Budgets should pay more attention to the elderly and challenged persons

Dear Editor,

One of the hurdles we need to address is our approach to the presentation and adoption of the national budget.  The budget should be a proposal on taxation measures and expenditures, recommendations by a sitting government on the necessary programmes to be adopted to maximize growth prospects within a phased development framework for that particular year.  In this regard, it should be subject to debate, discussion and modification, to ensure that it appropriately caters to the concerns and welfare of interest groups and the wider population.

Our senior citizens and otherwise challenged persons have been paid scant attention within the budgetary process over the years, with the result that many of them have become trapped in the poverty we have committed to eradicating from our society.
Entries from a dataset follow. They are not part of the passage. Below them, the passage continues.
Relaxed surfaces of Ni3Co3C (P-31m)

Miller indices refer to the conventional cell with roughly a = 4.5 Å, c = 8.1 Å. A slab's termination, or an adsorbate's site, needn't be the most stable one. Unless it was free, the lattice is the bulk crystal's, which may come from another functional.

A (0001) slab (8 C, 24 Co and 24 Ni atoms), relaxed in r2SCAN:
56
Lattice="4.417 0 0 0 7.6504 0 0 0 30.829" pbc="T T F"
C 3.793 4.306 8.011
C 1.584 7.169 8.011
Ni 3.198 0.198 8.244
Ni 0.973 1.248 8.166
Ni 3.182 2.578 8.166
Ni 0.99 3.627 8.244
Ni 2.463 5.468 8.211
Ni 0.254 6.007 8.211
Co 3.658 3.925 10.129
Co 1.45 7.55 10.129
Co 3.744 1.346 10.233
Co 1.535 2.479 10.233
Co 1.422 5.052 10.336
Co 3.631 6.423 10.336
Co 0.754 1.24 12.146
Co 2.963 2.586 12.146
Co 2.918 0.044 12.161
Co 0.709 3.781 12.161
Co 2.933 5.087 12.187
Co 0.725 6.389 12.187
Ni 3.685 1.279 14.236
Ni 1.476 2.546 14.236
Ni 3.677 3.826 14.266
Ni 1.46 5.096 14.253
Ni 3.668 6.379 14.253
Ni 1.469 7.65 14.266
C 2.218 1.284 15.402
C 0.009 2.541 15.402
C 4.402 5.11 15.414
C 2.193 6.366 15.414
Ni 2.942 0.001 16.549
Ni 0.734 3.824 16.549
Ni 0.743 1.271 16.562
Ni 2.951 2.554 16.562
Ni 2.935 5.104 16.579
Ni 0.726 6.371 16.579
Co 3.686 1.262 18.629
Co 1.477 2.563 18.629
Co 3.702 3.87 18.654
Co 1.448 5.065 18.669
Co 3.657 6.411 18.669
Co 1.493 7.606 18.654
Co 0.78 1.227 20.479
Co 2.989 2.598 20.479
Co 2.875 5.171 20.583
Co 0.667 6.304 20.583
Co 2.961 0.1 20.686
Co 0.753 3.725 20.686
Ni 4.157 1.643 22.604
Ni 1.948 2.182 22.604
Ni 3.421 4.023 22.571
Ni 1.23 5.073 22.649
Ni 3.438 6.403 22.649
Ni 1.213 7.452 22.571
C 2.827 0.481 22.804
C 0.618 3.344 22.804

A (0001) slab (4 C, 12 Co and 12 Ni atoms, net moment 0.7 μB), relaxed in r2SCAN with the first 11 atoms held:
28
Lattice="4.417 0 0 -2.2085 3.8252 0 0 0 28.7387" pbc="T T F"
C 2.208 1.275 12.169
C 0 2.55 12.169
Ni 2.945 0 13.324
Ni 0.736 1.274 13.324
Ni -1.473 2.551 13.324
Co 1.47 0 15.415
Co -0.735 1.273 15.415
Co 1.473 2.552 15.415
Co 2.947 0 17.328
Co 0.735 1.273 17.328
Co -1.473 2.552 17.328
Co 1.473 0 7.051
Co -0.737 1.276 7.051
Co 1.472 2.549 7.051
Co 2.949 0 8.923
Co 0.734 1.272 8.923
Co -1.474 2.553 8.923
Ni 1.477 0 11.009
Ni -0.738 1.279 11.009
Ni 1.47 2.546 11.009
Ni 1.485 0 19.401
Ni -0.743 1.286 19.401
Ni 1.466 2.539 19.401
C 2.208 1.275 20.615
C 0 2.55 20.615
Ni 2.962 0 21.696
Ni 0.728 1.26 21.696
Ni -1.481 2.565 21.696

Our senior citizens in particular deserve much more than provided for in our budgets.  This is an issue of national concern, since very few families can claim not to have aged persons who require some kind of financial or other support.  What would be helpful is some reflection on who these individuals are and the respect that they deserve in the form of adequate provision of financial, health and other necessary support services.

These individuals are our parents who have provided for us as children and ensured that we received the education and/or other training necessary to become successful men and women.  Economically, many of them managed through difficult times, and it is through no fault on their part that their pensions have been reduced to pennies by the macroeconomic policy adjustments that have effectively pauperized our country.

Unfortunately, senior citizens and challenged persons have little or no voice or lobbying force in our politics to ensure that their welfare issues are properly represented and addressed.  Now is the time to start paying attention to them and moving to adopt financial measures and  programmes to ensure that they live the remainder of their lives in the comfort they justly deserve.

To this extent, greater provision needs to be made for increasing pensions to compensate for the loss in the real value of these earnings, along with other appropriate allowances and benefits.  An excellent reference for the political will be necessary for this is that which was recently exerted in seeking to provide benefits to Hamilton Green, commensurate with the portfolios he previously held.